The 24 September forum entitled “LKY: liberal democracy will do us in. Will it?” was originally supposed to be held at Singaporean Human Resources Institute. However, the venue cancelled SFD’s prepaid booking reportedly because the owner did not want to host a political discussion.

The venue was then changed to Public House Bar where about 30 participants attended the forum, featuring Members of Parliament Tian Chua of Malaysia and Mu Sochua of Cambodia as well as blogger Alex Wu and a former detainee under the Internal Security Act (ISA), Vincent Cheng.

On 5 October, See received a notification to appear at the Central Police Division where he was questioned for about an hour and a half.

“The nub of the questioning surrounded whether inviting participants through a Facebook events page and email was a private or public activity,” SFD Executive Director James Gomez said in a statement.

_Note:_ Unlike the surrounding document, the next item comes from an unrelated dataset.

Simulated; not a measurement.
{"formula": "Mg2GeO4", "space_group": "Imma", "property": "point defect", "of": {"defect": "interstitial Ge"}, "method": {"name": "DD-RSH-CAM supercell at one k-point, with the atoms held where r²SCAN left them after a search in PBEsol, and corrected for its size", "program": "VASP 6.6.1, with our DFT code for the band gap and the permittivities, and pydefect 0.10.1 for the correction"}, "notes": ["Charges from +4 to 0 were calculated, in a supercell of 84 atoms whose images lie 10.2 Å apart. There, at one mean-value k-point, away from Γ, VASP relaxed 19 defect structures with PBEsol, and then, with r²SCAN, the best at each charge that the defect held. A relaxation stops, often at its first step in the second functional, once it is predicted to gain under 4 meV more in the first or 8 meV in the second, and that gain is counted. One that runs out of steps may have up to 50 meV left. The size correction (after Kumagai and Oba) uses a static permittivity of 7.1 to 12.8 by axis.", "Only its likeliest places were calculated, so a lower one may have been missed. Only the nearest neighbours are listed, so longer bonds may be left out.", "In our tests on nine oxides of Zn, Cd or main-group metals, DD-RSH-CAM's gap was always wider than the measured one, by 0.7 eV on average. So this gap may be too wide, and levels may lie nearer one edge or both than is given.", "The remaining notes are on the crystal's structure and ground state.", "The gap in r²SCAN is typically 20 to 30% too narrow, by our tests."], "caution": "Some of these results are doubtful; see the notes after them.", "values": {"host_band_gap_eV": 6.91, "stable_charges": [4, 2, 0], "further_charges_may_be_stable": true, "transition_levels": [{"charges": "+4/+2", "above_valence_band_eV": 4.95, "below_conduction_band_eV": 1.97}, {"charges": "+2/0", "above_valence_band_eV": 5.47, "below_conduction_band_eV": 1.44}]}, "structure": {"cell": {"a": 5.891, "b": 5.871, "c": 8.355}, "sites": [["Mg", "4c", 0.25, 0.25, 0.25], ["Mg", "4e", 0, 0.25, 0.6396], ["Ge", "4a", 0, 0, 0], ["O", "8h", 0, 0.0141, 0.2208], ["O", "8i", 0.2221, 0.25, 0.0007]], "relaxed_in": "r²SCAN", "starting_structure": "a guess, made by putting other elements into another crystal's structure, and relaxing or resizing it with learned potentials"}, "ground_state": {"method": "r²SCAN", "program": "our DFT code", "energy_above_hull_meV_per_atom": 52, "magnetic_order": "none"}, "notes_on_the_results": {"notes": ["VASP then ran DD-RSH-CAM on five of the defect's structures and on the perfect cell, with the atoms held. Those are the states that were stable in r²SCAN or might become so, and the hybrid hasn't tested any other charge. The valence-band top is the perfect cell's highest level, moved by r²SCAN's step from its k-point to the true top, and the gap of 6.9 eV is DD-RSH-CAM's by our DFT code. DD-RSH-CAM's share of exact exchange falls from 100% at short range to 32% at long range, which is the inverse of the crystal's electronic permittivity, and is half way between at 0.3 Å.", "As the Fermi level rises through the gap, the defect's charge goes from +4 to +2, then 0. (+4/+2) lies 4.95 eV above the valence-band top and 1.97 eV below the conduction-band bottom. It takes more than one electron at once (negative U), and there the charge +3 lies 0.45 eV higher. (+2/0) lies 5.47 eV above the valence-band top and 1.44 eV below the conduction-band bottom. It takes more than one electron at once (negative U), and there the charge +1 lies 0.69 eV higher. No negative state was found to be stable in the gap.", "Counting from the valence-band top, the study from r²SCAN's energies, in HSE06's gap of 4.9 eV, has (+4/+2) at 3.35 eV; (+2/0) at 4.10 eV. That puts (+4/+2) 1.57 eV and (+2/0) 0.82 eV below HSE06's conduction-band bottom.", "At a charge of +2, it has 3 O at 1.86 to 2.14 Å, and one Mg atom has moved 1.5 Å away from it. At a charge of 0, it has 2 O at 1.84 to 2.24 Å, and one Mg atom has moved 1.2 Å away from it. At a charge of +4, it has 6 O at 1.90 to 1.96 Å, and 2 Mg atoms have moved 1.4 Å away from it.", "At a charge of 0, DD-RSH-CAM leaves a force of 1.1 eV/Å, net of any in the perfect cell, on an atom, so that state might gain up to some tenths of an eV by relaxing.", "No run was made at a negative charge, since the search stops where PBEsol shows no level of the defect's own for more electrons, so such a state isn't ruled out.", "The remaining notes are on the crystal's structure and ground state.", "The crystal lies 52 meV per atom above another structure of this formula, a measured one (COD 9010486) in space group Fd-3m."], "on_the_method": {"known_error": "This sort of defect wasn't checked systematically, but donors' levels deeper than 0.1 eV were 0.4 eV from measured ones on average, and anion vacancies' 0.2 eV."}}, "run_times": {"this_property": ["Our DFT code, r²SCAN DFPT permittivity and Born charges with their ground state (14 atoms, 72 k-points, further k-points of its own for the field's response): 11 s on 16 vCPUs (AMD EPYC).", "Our DFT code, RPA@r²SCAN dielectric matrix at one q-point with its ground state (14 atoms, 4 k-points, 1,297 empty bands, 150 eV screening cutoff): 10 s on 16 vCPUs (AMD EPYC).", "Our DFT code, DD-RSH-CAM single point (14 atoms, 48 k-points): 15 s on 16 vCPUs (AMD EPYC).", "Our DFT code, DD-RSH-CAM's screened stand-in single point with band energies (14 atoms, 48 k-points, bands at 2 k-points): 31 s on 16 vCPUs (Intel Xeon).", "Our DFT code, r²SCAN single point (14 atoms, 72 k-points): 4 s on 4 vCPUs (AMD EPYC).", "Our DFT code, HSE06 single point with band energies (14 atoms, 48 k-points, bands at 2 k-points): 36 s on 16 vCPUs (AMD EPYC).", "Our DFT code, r²SCAN single point with band energies (14 atoms, 5×5×5 k-mesh, bands at 4 k-points): 5 s on 4 vCPUs (AMD EPYC).", "Our DFT code, r²SCAN DFPT Γ-point phonons, permittivity and Born charges with their ground state (14 atoms, 72 k-points, further k-points of its own for the field's response): 20 s on 16 vCPUs (AMD EPYC).", "pydefect, finite-size charge corrections, 22 runs: 1 to 2 s each on 4 vCPUs, summing to 43 s.", "Its runs, timed or not, include those on the perfect crystal, and the semilocal search for the defect's structures."]}}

According to an article on Channel News Asia’s website, the police stated: “A complaint was received regarding a forum held on Sept 24, 2011, where foreign speakers were in attendance to speak on and discuss domestic political issues which they have no stake in.”

“The organisers of the forum are being investigated for possibly organizing a public assembly without a permit, which is an offense under Section 16(1)(a) of the Public Order Act 2009. Indoor public assemblies are only exempted from requiring a permit if the exemption criteria are met. These criteria include a requirement that the organisers and speakers are all Singapore citizens.”

In his statement Gomez said: “SFD insists that the forum was a private event and urges the police to stop the investigation.”

This is not the first time See has encountered problems planning an event. In 2009, See attempted to hold a public forum on the Internal Security Act (ISA) but had to postpone when the original venue was visited by police officers after See had advertised the event on his blog.

Many of See’s films are currently banned in Singapore. Following the banning of his film “Singapore Rebel” in 2005, See became the subject of a 15-month police probe and threatened with persecution under the Films Act.